A page on the Federal Motor Carrier Safety Administration’s website defines it as “a person or an entity which arranges for the transportation of property by a motor carrier for compensation. A broker does not transport the property and does not assume responsibility for the property.”
Seems pretty straightforward — but in reality, it’s not. That’s why the Infrastructure Investment and Jobs Act, also known as the Bipartisan Infrastructure Law, passed late last year, requires the FMCSA to issue new guidance on the definition of brokers and bona fide agents — by Nov. 15, 2022.
The law also requires the agency to consider the impact of technology and the role of dispatch services in the freight transportation industry.
In a new rulemaking notice, FMCSA is requesting responses to a number of questions to help it determine those definitions.
Brokers are required to get operating authority and operate under federal regulations. But it appears that the rise of load boards, dispatching services, and load-matching technology are muddying the waters, in some cases leading to illegal double-brokering, lawsuits regarding who’s responsible in the case of a crash, and more.
Why the Confusion About Freight Brokers?
Federal regulations define “broker” slightly differently in different places.
In 49 U.S.C. 13102(2), it’s a “person, other than a motor carrier or an employee or agent of a motor carrier, that as a principal or agent sells, offers for sale, negotiates for, or holds itself out by solicitation, advertisement, or otherwise as selling, providing, or arranging for, transportation by motor carrier for compensation.”
But in 49 CFR 371.2(a) a broker is defined as a “person who, for compensation, arranges, or offers to arrange, the transportation of property by an authorized motor carrier. Motor carriers, or persons who are employees or bona fide agents of carriers, are not brokers within the meaning of this section when they arrange or offer to arrange the transportation of shipments which they are authorized to transport and which they have accepted and legally bound themselves to transport.”
FMCSA wants to know what evaluation criteria it should use when determining whether a business model/entity meets the definition of a broker. It also wants examples of operations that meet the definition of broker in 49 CFR 371.2 — and examples of operations that do not meet the definition.
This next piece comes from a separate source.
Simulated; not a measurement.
{"formula": "ScTi3Sn2N2", "space_group": "P3m1", "property": "orbital make-up of the electronic states", "method": {"name": "r²SCAN, with Löwdin's projections of the states", "program": "our DFT code", "known_error": "In our tests on 61 crystals, our DFT code and VASP agreed within 0.05 eV on a centre and 1 point on a share nine times in ten, but another choice of orbitals often changes a share by 10 to 60% of itself, and typically moves a centre by 0.1 eV, or by 0.3 for an early metal's d and 0.7 for a metal's p."}, "notes": ["Our DFT code projects the states on free atoms' orbitals, made orthogonal by Löwdin's method, and our own script averages over energy, so counts and shares are approximate.", "A shell's centre is the mean energy of the middle 80% of its filled states, over all its element's atoms, and its marks are the means around their 10% and 90% points. Its count includes its share of the bonds, so a formally empty shell has one too.", "What a shell has below the lowest energy that is counted, as in the 2s bands of N, O and F, is left out, so its count can be short.", "Energies are from the Fermi level, and states are counted down to −12 eV, or −17 for Sn 5s. A shell may have gaps between its marks, so its centre is a mean and needn't be a level. Weight in a distant band can pull a mark far out, and the centre too.", "Densities of states are of both spins, and are converged to about 5%, except beside narrow peaks and in dips. Those at the Fermi level are averaged over about 0.1 eV, so beside a steep edge they take in its tail.", "The rest of the states lies in shells that aren't named, such as most elements' outer s, or in no orbital, as between the atoms. Most metals' empty p shells aren't projected on, so their neighbours' counts and shares take in part of that weight.", "The d shell of Sc is wide enough to take in part of the neighbours' states, so its weight in the filled states and at the Fermi level can be too high.", "These states are calculated without spin–orbit coupling, which would split Sn 5p."], "values": {"filled_shells": {"Sc 3d": {"electrons_per_atom": 1.8, "centre_eV": -2.92, "lower_mark_eV": -6.0, "upper_mark_eV": -0.5}, "Ti 3d": {"electrons_per_atom": 2.8, "centre_eV": -2.6, "lower_mark_eV": -6.0, "upper_mark_eV": -0.3}, "Sn 5s": {"electrons_per_atom": 1.4, "centre_eV": -7.89, "lower_mark_eV": -10.8, "upper_mark_eV": -3.6}, "Sn 5p": {"electrons_per_atom": 2.9, "centre_eV": -3.62, "lower_mark_eV": -8.2, "upper_mark_eV": -1.5}, "N 2p": {"electrons_per_atom": 4.2, "centre_eV": -5.35, "lower_mark_eV": -6.4, "upper_mark_eV": -4.3}}, "states_at_the_fermi_level_per_eV_per_atom": 0.58, "mean_states_per_eV_per_atom_in_ranges_from_the_fermi_level": {"−1.5 to 0 eV": 0.39, "−0.3 to 0 eV": 0.53, "0 to 0.3 eV": 0.66, "0 to 1.5 eV": 0.72}, "shares_at_the_fermi_level_percent": {"Ti 3d": 69, "Sc 3d": 12, "Sn 5p": 11, "N 2p": 3, "Sn 5s": 2, "the rest": 4}, "states_at_the_fermi_level_per_eV_per_atom_of_its_element": {"Sc 3d": 0.54, "Ti 3d": 1.06, "Sn 5s": 0.042, "Sn 5p": 0.26, "N 2p": 0.065}}, "structure": {"cell": {"a": 3.182, "c": 13.685}, "sites": [["Sc", "1a", 0, 0, 0], ["Ti", "1a", 0, 0, 0.3475], ["Ti", "1b", "1/3", "2/3", 0.4988], ["Ti", "1b", "1/3", "2/3", 0.8329], ["Sn", "1a", 0, 0, 0.6669], ["Sn", "1b", "1/3", "2/3", 0.1792], ["N", "1c", "2/3", "1/3", 0.4228], ["N", "1c", "2/3", "1/3", 0.9123]], "relaxed_in": "r²SCAN", "starting_structure": "a calculated one from the Open Quantum Materials Database"}, "ground_state": {"method": "r²SCAN", "program": "our DFT code", "energy_above_hull_meV_per_atom": 36, "magnetic_order": "none"}, "notes_on_the_results": {"notes": ["Within 1.5 eV of the Fermi level the density of states, per eV and atom and averaged over about 0.1 eV, is highest (1.16) at +1.15 eV. Within 1.5 eV of the Fermi level it is lowest (0.29) at −0.95 eV."]}, "run_times": {"this_property": ["Our DFT code, r²SCAN single point with density of states (8 atoms, 507 k-points, 2,880-point k-mesh for the density of states): 22 s on 16 vCPUs (AMD EPYC)."]}}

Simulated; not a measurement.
{"formula": "LiAgS4O14", "space_group": "P-1", "property": "refractive index and optical absorption", "method": {"name": "r²SCAN by independent particles, moved to HSE06's gap, without excitons, local fields, phonons or spin–orbit coupling", "program": "dft", "known_error": "In our tests on 54 crystals with direct gaps over 1.2 eV, it missed the refractive index measured below the gap by 3% on average, while Abbe numbers were about a quarter too high, and absorption near the edge was often only half the measured."}, "notes": ["Local fields, which are strong in a molecule or a molecular ion, would lower the index most along its bonds, and can halve the birefringence.", "The onsets share the error of HSE06's gap. In our one test on a compound with trivalent Cu, Ag or Au, the mixed-valent AgO, HSE06's gap was a few tenths of an eV narrower than the measured one, though it often overstates other metals' gaps between d levels.", "Coordinates of k are in the reciprocal axes of the conventional cell.", "The remaining notes are on the crystal's structure and ground state.", "In our tests on oxides and fluorides of Cu or Ag that is beyond divalent, the gap in r²SCAN was typically 45 to 65% narrower than HSE06's, which may itself be too wide."], "structure": {"cell": {"a": 5.386, "b": 6.636, "c": 8.478, "alpha": 107.56, "beta": 90.28, "gamma": 103.1}, "sites": [["Li", "1a", 0, 0, 0], ["Ag", "1g", 0, 0.5, 0.5], ["S", "2i", 0.1478, 0.3247, 0.7668], ["S", "2i", 0.4377, 0.7481, 0.773], ["O", "2i", 0.0568, 0.5829, 0.29], ["O", "2i", 0.0702, 0.2672, 0.9113], ["O", "2i", 0.2385, 0.1783, 0.6336], ["O", "2i", 0.2793, 0.8847, 0.8581], ["O", "2i", 0.2908, 0.1706, 0.2052], ["O", "2i", 0.364, 0.6539, 0.589], ["O", "2i", 0.3884, 0.54, 0.8414]], "relaxed_in": "r²SCAN", "starting_structure": "a guess, made by putting other elements into another crystal's structure, and relaxing or resizing it with learned potentials"}, "values": {"refractive_index_at_long_wavelengths": 1.89, "electronic_permittivity": 3.59, "refractive_index_at_589_nm": 2.34, "refractive_index_at_589_nm_by_polarisation": {"at 49° from b": 1.63, "at 48° from b": 2.31, "at 31° from c": 2.91}, "birefringence_at_long_wavelengths": 0.555, "birefringence_at_589_nm": 1.28, "abbe_number": null, "onset_of_direct_absorption_at_1_per_μm_eV": 2.34, "onset_above_band_gap_eV": 0.01, "onset_of_direct_absorption_at_10_per_μm_eV": 2.38, "direct_absorption_at_589_nm_per_μm": 0, "efficiency_of_an_ideal_solar_cell_0.5_μm_thick_by_direct_absorption_percent": 15.2}, "ground_state": {"method": "r²SCAN", "program": "dft", "energy_above_hull_meV_per_atom": 10, "magnetic_order": "none"}, "notes_on_the_results": {"notes": ["Every transition is moved up by 0.92 eV, which makes the least direct gap 2.34 eV, as in HSE06. That is also its band gap, to within 0.02 eV.", "The transition across r²SCAN's least direct gap, at a point near k = (0.26, 0.09, 0.27), is weak: its Kane energy 2|p|²/m is 0.13 eV, as a mean over polarisations. No transition at that point up to 3.0 eV higher has a mean Kane energy of 1 eV. But absorption is strong just above that gap, so the transition across the least direct gap doesn't describe the edge.", "The polarisations' onsets lie close together: their spread, from where one reaches 1 per μm to where all do, is 0.03 eV.", "Up to 9 eV, the mean ε₂, smoothed by 0.1 eV, has 5 peaks, of which the lowest in energy and the most prominent are 8.3 at 2.5 eV, 2.8 at 3.4 eV, 0.93 at 4.2 eV and 1.0 at 5.2 eV.", "The mean index rises by 0.4945 from 656 to 486 nm, for an Abbe number of 2.7, which doesn't count, since the crystal absorbs at or near those wavelengths.", "Sunlight (AM1.5G) offers 8.5 mA/cm² above the band gap of 2.33 eV, of which a film 500 nm thick on a mirror, with no reflection at its front, absorbs 8.2. With only the radiative loss of a perfect absorber with that gap, a film's efficiency would be 15.2%.", "In hindsight, the test on AgO probably shows no error of HSE06's."]}, "run_times": {"this_property": ["HSE06 single point with band energies (20 atoms, 60 k-points, bands at 9 k-points): 28 s on 16 vCPUs (AMD EPYC).", "r²SCAN single point with independent-particle optics (20 atoms, 72 k-points, 36-point k-mesh for the optics, 126 bands, k·p interpolation between the k-points): 16 s on 16 vCPUs (AMD EPYC).", "r²SCAN single point with independent-particle optics (20 atoms, 72 k-points, 1 k-point for the optics, 26 empty bands): 12 s on 16 vCPUs (AMD EPYC).", "Together these used 15 vCPU-minutes."]}}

Dispatch Services: Brokers or Bona Fide Agents?
FMCSA wants to know how the industry defines “dispatch service” and what role they play.
Some critics of the agency contend that the federal government raising the required broker bond amount in 2013 in an effort to drive bad brokers out of the industry had unintended consequences.
More than 9,000 intermediary businesses shut down when the new bond took effect. Some of them joined bigger brokerages as agents, operating under the larger brokerage’s authority. But others simply kept operating without any bond. There was a rise in third-party agents calling themselves “dispatchers” and “dispatch services” instead of brokers.
Some “dispatch services,” FMCSA explains in its call for comments, cite another regulation pertaining to “bona fide agents” as the reason they do not obtain brokerage authority registration.
Federal Motor Carrier Safety Regulations 49 CFR 371.2(b) defines bona fide agents as “persons who are part of the normal organization of a motor carrier and perform duties under the carrier’s directions pursuant to a pre-existing agreement which provides for a continuing relationship, precluding the exercise of discretion on the part of the agent in allocating traffic between the carrier and others.”
Some dispatch services interpret this regulation as allowing them to represent more than one carrier yet not obtain broker operating authority registration. Others interpret this regulation to argue that a dispatch service can only represent one carrier without obtaining broker authority.
Technology and Freight Brokers
Another question FMCSA wants to address is the role of technology in today’s trucking industry and how the definition of broker applies.
Electronic bulletin boards match shippers and carriers for a fee, the agency notes. The fee is a membership fee to have access to the bulletin board information. FMCSA asks, should electronic bulletin boards be considered brokers and required to register with FMCSA to obtain broker operating authority? If so, when and why?
It also wants to know how technology has changed the nature of freight brokerage, and how these changes should be reflected, if at all, in FMCSA’s guidance.